Ballrogg: Cabin Music
Hubro

Cakewalk: Wired
Hubro

The ever-reliable Hubro label brings us two more quality releases, both of them featuring trios but ones dramatically contrasting in style. On the one hand, we've got Ballrogg, an electroacoustic chamber-jazz group, and on the other, Cakewalk, a bruising guitar-synthesizer-drums outfit. A few details about Ballrogg should be mentioned before discussing the outfit's third recording, its first as a trio with founders Klaus Ellerhusen Holm (alto saxophones, clarinet, electronics, field recordings) and Roger Arntzen (double bass) now joined by Huntsville's Ivar Grydeland (pedal steel guitar, acoustic guitar, banjo, radio). Ballrogg's drummer-less configuration puts much of the rhythm responsibilities on the bassist's shoulders, but Arntzen, as solid a time-keeper as they come, is more than up to the challenge, and consequently Holm and Grydeland are able to pursue their agendas with assurance. That's never more apparent than during “Sliding Doors” when Arntzen's ostinato lines anchor a series of explorative saxophone and banjo musings. Throughout the disc's four tracks, Grydeland's twang naturally draws a connection between his sound and Bill Frisell's, and the clarinet-steel guitar front-line makes for an ear-catching combination.

“Swedish Country” presents eight minutes of pensive interplay between Arntzen's bass, Holm's clarinet, and Grydeland's pedal steel, with the result a ponderous tension-builder that eventually culminates in the incessant repetition of a maze-like motif. The trio's subtly hypnotic approach carries over into “Breakfast Music,” which exudes a more chamber-like feel when Arntzen opts for bowing and a more folk-styled character in featuring as much acoustic guitar playing as pedal steel. While the playing is democratic—no one instrument towers over another—and arrangements are credited to the group as a whole, the composing credit is Holm's alone. He and Arntzen established Ballrogg in 2006 as a vehicle for exploring the music of Eric Dolphy in a stripped-down format, and though the group's sound is obviously fuller with the addition of Grydeland, its members still bring a tasteful restraint to their playing. Arntzen's lines, for example, are typically sparsely defined, and the bassist's playing is refreshingly free of self-indulgence. Ballrogg isn't afraid to let its experimental side show either, as occasional smatterings of white noise surface during the recording's thirty-six minutes, though here, too, restraint is admirably exercised.

Comprised of Oystein Skar (synthesizers), Stephan Meidell (guitar, bass, and effects boxes), and Ivar Loe Bjornstad (drums), Cakewalk shows itself to be considerably more than a guitar-led improvisational trio on its debut album Wired. Krautrock, industrial, noise, and rock are key stylistic touchstones for the group, and its members draw upon backgrounds in jazz, classical, rock, and improv, having collectively played in Krachmacher, The Sweetest Thrill, Vanilla Riot, the Hilde Marie Kjersem band, and the Hedvig Mollestad Trio. That Bjornstad also drums in Mollestad's band is no small detail, as he brings a similar kind of oomph to Wired as he did to her 2011 Rune Grammofon effort Shoot!; hear, for example, how powerfully his attack stokes “Perpetual” and the title cut, and how his playing helps unleash the free-flight of his band-mates, Meidell in particular.

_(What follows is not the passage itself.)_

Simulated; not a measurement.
{"formula": "Bi2WO6", "space_group": "Pca2_1", "property": "self-trapping of a carrier as a small polaron", "of": {"carrier": "electron"}, "method": {"name": "r²SCAN supercell at one k-point, searched from several distortions in PBEsol, with the carrier's self-interaction avoided by taking its energy from an orbital of the distorted, neutral cell and its forces from a run with a twentieth of it, and corrected for the cell's size", "program": "VASP 6.6.1, with our DFT code for the permittivities, and pydefect 0.10.1 for the correction", "known_error": "In 34 cases in oxides and halides, of which only three were free holes, it agreed with measurement on whether a carrier traps itself."}, "notes": ["Spin–orbit coupling is left out, which on W could change the trapping energy by a tenth of an eV or more."], "caution": "Some of these results are doubtful; see the notes after them.", "values": {"trapping_energy_eV": null}, "structure": {"cell": {"a": 5.48, "b": 16.569, "c": 5.5}, "sites": [["Bi", "4a", 0.0228, 0.0768, 0], ["Bi", "4a", 0.0242, 0.5768, 0.4917], ["W", "4a", -0.0042, 0.7503, 0.0297], ["O", "4a", 0.0701, 0.1422, 0.6092], ["O", "4a", 0.0755, 0.643, 0.0977], ["O", "4a", 0.2149, 0.7694, 0.7952], ["O", "4a", 0.2283, 0.2688, 0.8498], ["O", "4a", 0.2356, 1.0003, 0.2863], ["O", "4a", 0.2352, 0.5005, 0.7766]], "relaxed_in": "r²SCAN", "starting_structure": "a measured one from the Crystallography Open Database"}, "ground_state": {"method": "r²SCAN", "program": "our DFT code", "energy_above_hull_meV_per_atom": 0, "magnetic_order": "none"}, "notes_on_the_results": {"notes": ["The supercell has 144 atoms, and its images lie 11.0 Å apart. In that cell, at one mean-value k-point, away from Γ, VASP relaxed two starting distortions with PBEsol, and then with r²SCAN the lowest that stayed localised. In r²SCAN, at that k-point, the undistorted cell's lowest empty orbital is 77% on W and 21% on O, counting only what lies within spheres about the atoms, which would miss much of it if it is s-like. The electron's level is the energy of the lowest empty orbital of the distorted, neutral cell.", "The numbers below aren't settled, and the electron may not be trapped at all, since it is spread over many atoms, and bound only by the correction for the cell's size.", "The electron may trap itself, but gains only 0.14 eV over a free one at the conduction-band bottom, which is within this method's error. Its level lies 0.92 eV below that edge, and the distortion costs 0.78 eV of that. In this small cell the electron is on the verge of spreading out, so these numbers are for the lowest-energy structure in which it stayed localised. The true polaron may be a little wider, with a slightly different energy, and its level's depth is less certain than usual.", "24% of its orbital is on one W, with 38% in all on four more W, up to 5.5 Å away. The first W's 6 bonds to O, of 1.80 to 2.18 Å, change by between −0.04 and +0.06 Å.", "These energies already include pydefect's correction for the cell's small size, mostly for the ions' polarisation beyond it. It lowers the electron's energy by 0.24 eV and deepens its level by 0.44 eV, but those parts depend on the supercell, and only the totals belong to the crystal. The correction uses a high-frequency permittivity of 5.5 to 5.8 by axis, and a static permittivity of 34 to 49 by axis.", "Hopping barrier: 0.00 eV, too small to resolve, since the electron's energy is about as low at a hop's midpoint as at its ends. The hop that was calculated, between equivalent sites, moves the centre of the pair 2.75 Å, as one W stays and takes a new partner. Tunnelling is left out. In our one comparison with a measured barrier for an electron, in LiNbO₃, this method's was 0.26 eV too low.", "The remaining notes are on the crystal's structure and ground state.", "Without spin–orbit coupling, a wide gap in r²SCAN of an oxide of Bi is typically within about 10% of the measured edge of absorption."]}, "run_times": {"this_property": ["Our DFT code, r²SCAN single point (36 atoms, 18 k-points): 54 s on 4 vCPUs (Intel Xeon Platinum 8488C).", "Our DFT code, r²SCAN DFPT Γ-point phonons, permittivity and Born charges with their ground state (36 atoms, 32 k-points, further k-points of its own for the field's response): 10 s on one H100 GPU.", "pydefect, finite-size charge corrections, 5 runs: 3 to 6 s each on 4 vCPUs (Intel Xeon), summing to 18 s."]}}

“Glass” burns with molten krautrock fire, driven as it is by Bjornstad's motorik rhythmning and the volcanic scene-painting of guitar fuzz and synthesizer churn. “Descent” likewise draws upon traditions such as industrial-electronica and psychedelia for the full measure of its scalding, eight-minute trip, with Meidell plunging headlong into a prolonged session of noisesculpting. Midway through the recording, “Soil” dials down the intensity for three minutes of moodscaping, but such introspective quietude is the exception to the rule. Though brief by album standards at thirty-one minutes, Wired nevertheless makes a strong case for the trio, especially when the album's six so-called improvisations actually come across more as formally through-composed pieces that the three musicians, in classic telepathic form, maneuver their way through with equal amounts of elasticity and control.